*Required work*
Repeat the full listing exactly.
====== Supplied information ======
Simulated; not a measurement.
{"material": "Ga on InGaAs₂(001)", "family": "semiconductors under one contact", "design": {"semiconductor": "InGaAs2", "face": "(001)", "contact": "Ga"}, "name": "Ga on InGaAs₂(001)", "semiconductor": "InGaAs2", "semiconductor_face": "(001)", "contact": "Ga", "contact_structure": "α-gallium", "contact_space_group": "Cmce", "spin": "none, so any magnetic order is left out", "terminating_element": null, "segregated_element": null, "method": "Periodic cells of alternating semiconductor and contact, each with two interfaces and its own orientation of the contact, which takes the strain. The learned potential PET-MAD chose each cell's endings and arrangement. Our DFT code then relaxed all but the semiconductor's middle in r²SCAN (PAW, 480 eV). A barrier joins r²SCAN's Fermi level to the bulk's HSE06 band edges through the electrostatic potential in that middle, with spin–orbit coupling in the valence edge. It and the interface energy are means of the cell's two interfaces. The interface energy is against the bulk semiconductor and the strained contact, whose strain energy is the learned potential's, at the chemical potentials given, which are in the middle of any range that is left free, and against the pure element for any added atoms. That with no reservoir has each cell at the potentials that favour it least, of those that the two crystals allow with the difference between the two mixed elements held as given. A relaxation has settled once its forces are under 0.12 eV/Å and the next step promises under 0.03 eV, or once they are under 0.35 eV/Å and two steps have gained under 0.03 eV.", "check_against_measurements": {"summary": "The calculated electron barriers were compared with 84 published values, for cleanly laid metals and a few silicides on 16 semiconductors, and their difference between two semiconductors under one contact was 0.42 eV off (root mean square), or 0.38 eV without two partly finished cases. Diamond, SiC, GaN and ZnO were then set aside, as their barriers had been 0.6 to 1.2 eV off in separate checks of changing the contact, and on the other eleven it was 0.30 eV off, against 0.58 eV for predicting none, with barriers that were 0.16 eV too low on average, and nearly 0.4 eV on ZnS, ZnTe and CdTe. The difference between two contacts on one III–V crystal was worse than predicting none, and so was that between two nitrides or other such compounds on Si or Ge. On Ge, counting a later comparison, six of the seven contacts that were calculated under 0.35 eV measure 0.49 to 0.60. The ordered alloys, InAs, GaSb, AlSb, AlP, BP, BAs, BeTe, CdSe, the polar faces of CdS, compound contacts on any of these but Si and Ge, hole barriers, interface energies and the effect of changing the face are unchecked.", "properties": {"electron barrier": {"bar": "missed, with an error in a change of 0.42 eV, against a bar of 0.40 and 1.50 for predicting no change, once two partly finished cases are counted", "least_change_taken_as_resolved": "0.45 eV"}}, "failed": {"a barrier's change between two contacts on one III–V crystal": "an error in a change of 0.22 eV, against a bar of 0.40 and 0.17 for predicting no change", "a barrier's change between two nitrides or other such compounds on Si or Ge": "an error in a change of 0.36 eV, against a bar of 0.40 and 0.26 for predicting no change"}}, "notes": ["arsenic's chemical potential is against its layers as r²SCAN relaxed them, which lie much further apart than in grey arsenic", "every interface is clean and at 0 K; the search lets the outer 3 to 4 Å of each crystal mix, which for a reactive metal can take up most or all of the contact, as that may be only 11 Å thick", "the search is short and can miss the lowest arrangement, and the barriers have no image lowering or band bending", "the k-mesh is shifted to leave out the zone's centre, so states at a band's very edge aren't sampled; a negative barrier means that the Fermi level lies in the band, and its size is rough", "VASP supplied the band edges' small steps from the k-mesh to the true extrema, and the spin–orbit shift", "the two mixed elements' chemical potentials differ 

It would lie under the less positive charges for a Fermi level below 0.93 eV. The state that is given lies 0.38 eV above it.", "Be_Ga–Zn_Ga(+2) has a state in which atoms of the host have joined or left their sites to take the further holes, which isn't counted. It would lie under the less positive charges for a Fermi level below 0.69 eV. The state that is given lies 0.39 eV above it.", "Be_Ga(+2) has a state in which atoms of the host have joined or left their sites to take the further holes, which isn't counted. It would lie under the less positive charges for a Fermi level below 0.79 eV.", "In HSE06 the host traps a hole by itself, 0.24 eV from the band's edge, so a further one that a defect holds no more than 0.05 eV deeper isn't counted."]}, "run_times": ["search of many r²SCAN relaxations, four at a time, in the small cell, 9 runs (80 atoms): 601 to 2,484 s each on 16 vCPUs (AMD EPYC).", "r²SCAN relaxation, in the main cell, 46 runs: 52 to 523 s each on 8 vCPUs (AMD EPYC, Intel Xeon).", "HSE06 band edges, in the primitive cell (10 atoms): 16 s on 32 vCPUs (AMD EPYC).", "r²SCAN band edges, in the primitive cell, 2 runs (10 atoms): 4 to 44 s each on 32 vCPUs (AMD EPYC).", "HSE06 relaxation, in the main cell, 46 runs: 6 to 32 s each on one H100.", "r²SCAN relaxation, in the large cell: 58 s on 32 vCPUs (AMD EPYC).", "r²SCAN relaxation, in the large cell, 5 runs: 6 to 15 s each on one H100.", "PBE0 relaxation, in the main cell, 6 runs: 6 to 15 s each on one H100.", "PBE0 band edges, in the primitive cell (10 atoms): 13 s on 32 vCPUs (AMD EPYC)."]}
======
*Solution to the problem*
Simulated; not a measurement.
{"material": "Ga on InGaAs₂(001)", "family": "semiconductors under one contact", "design": {"semiconductor": "InGaAs2", "face": "(001)", "contact": "Ga"}, "name": "Ga on InGaAs₂(001)", "semiconductor": "InGaAs2", "semiconductor_face": "(001)", "contact": "Ga", "contact_structure": "α-gallium", "contact_space_group": "Cmce", "spin": "none, so any magnetic order is left out", "terminating_element": null, "segregated_element": null, "method": "Periodic cells of alternating semiconductor and contact, each with two interfaces and its own orientation of the contact, which takes the strain. The learned potential PET-MAD chose each cell's endings and arrangement. Our DFT code then relaxed all but the semiconductor's middle in r²SCAN (PAW, 480 eV). A barrier joins r²SCAN's Fermi level to the bulk's HSE06 band edges through the electrostatic potential in that middle, with spin–orbit coupling in the valence edge. It and the interface energy are means of the cell's two interfaces. The interface energy is against the bulk semiconductor and the strained contact, whose strain energy is the learned potential's, at the chemical potentials given, which are in the middle of any range that is left free, and against the pure element for any added atoms. That with no reservoir has each cell at the potentials that favour it least, of those that the two crystals allow with the difference between the two mixed elements held as given. A relaxation has settled once its forces are under 0.12 eV/Å and the next step promises under 0.03 eV, or once they are under 0.35 eV/Å and two steps have gained under 0.03 eV.", "check_against_measurements": {"summary": "The calculated electron barriers were compared with 84 published values, for cleanly laid metals and a few silicides on 16 semiconductors, and their difference between two semiconductors under one contact was 0.42 eV off (root mean square), or 0.38 eV without two partly finished cases. Diamond, SiC, GaN and ZnO were then set aside, as their barriers had been 0.6 to 1.2 eV off in separate checks of changing the contact, and on the other eleven it was 0.30 eV off, against 0.58 eV for predicting none, with barriers that were 0.16 eV too low on average, and nearly 0.4 eV on ZnS, ZnTe and CdTe. The difference between two contacts on one III–V crystal was worse than predicting none, and so was that between two nitrides or other such compounds on Si or Ge. On Ge, counting a later comparison, six of the seven contacts that were calculated under 0.35 eV measure 0.49 to 0.60. The ordered alloys, InAs, GaSb, AlSb, AlP, BP, BAs, BeTe, CdSe, the polar faces of CdS, compound contacts on any of these but Si and Ge, hole barriers, interface energies and the effect of changing the face are unchecked.", "properties": {"electron barrier": {"bar": "missed, with an error in a change of 0.42 eV, against a bar of 0.40 and 1.50 for predicting no change, once two partly finished cases are counted", "least_change_taken_as_resolved": "0.45 eV"}}, "failed": {"a barrier's change between two contacts on one III–V crystal": "an error in a change of 0.22 eV, against a bar of 0.40 and 0.17 for predicting no change", "a barrier's change between two nitrides or other such compounds on Si or Ge": "an error in a change of 0.36 eV, against a bar of 0.40 and 0.26 for predicting no change"}}, "notes": ["arsenic's chemical potential is against its layers as r²SCAN relaxed them, which lie much further apart than in grey arsenic", "every interface is clean and at 0 K; the search lets the outer 3 to 4 Å of each crystal mix, which for a reactive metal can take up most or all of the contact, as that may be only 11 Å thick", "the search is short and can miss the lowest arrangement, and the barriers have no image lowering or band bending", "the k-mesh is shifted to leave out the zone's centre, so states at a band's very edge aren't sampled; a negative barrier means that the Fermi level lies in the band, and its size is rough", "VASP supplied the band edges' small steps from the k-mesh to the true extrema, and the spin–orbit shift", "the two mixed elements' chemical potentials differ 

It would lie under the less positive charges for a Fermi level below 0.93 eV. The state that is given lies 0.38 eV above it.", "Be_Ga–Zn_Ga(+2) has a state in which atoms of the host have joined or left their sites to take the further holes, which isn't counted. It would lie under the less positive charges for a Fermi level below 0.69 eV. The state that is given lies 0.39 eV above it.", "Be_Ga(+2) has a state in which atoms of the host have joined or left their sites to take the further holes, which isn't counted. It would lie under the less positive charges for a Fermi level below 0.79 eV.", "In HSE06 the host traps a hole by itself, 0.24 eV from the band's edge, so a further one that a defect holds no more than 0.05 eV deeper isn't counted."]}, "run_times": ["search of many r²SCAN relaxations, four at a time, in the small cell, 9 runs (80 atoms): 601 to 2,484 s each on 16 vCPUs (AMD EPYC).", "r²SCAN relaxation, in the main cell, 46 runs: 52 to 523 s each on 8 vCPUs (AMD EPYC, Intel Xeon).", "HSE06 band edges, in the primitive cell (10 atoms): 16 s on 32 vCPUs (AMD EPYC).", "r²SCAN band edges, in the primitive cell, 2 runs (10 atoms): 4 to 44 s each on 32 vCPUs (AMD EPYC).", "HSE06 relaxation, in the main cell, 46 runs: 6 to 32 s each on one H100.", "r²SCAN relaxation, in the large cell: 58 s on 32 vCPUs (AMD EPYC).", "r²SCAN relaxation, in the large cell, 5 runs: 6 to 15 s each on one H100.", "PBE0 relaxation, in the main cell, 6 runs: 6 to 15 s each on one H100.", "PBE0 band edges, in the primitive cell (10 atoms): 13 s on 32 vCPUs (AMD EPYC)."]}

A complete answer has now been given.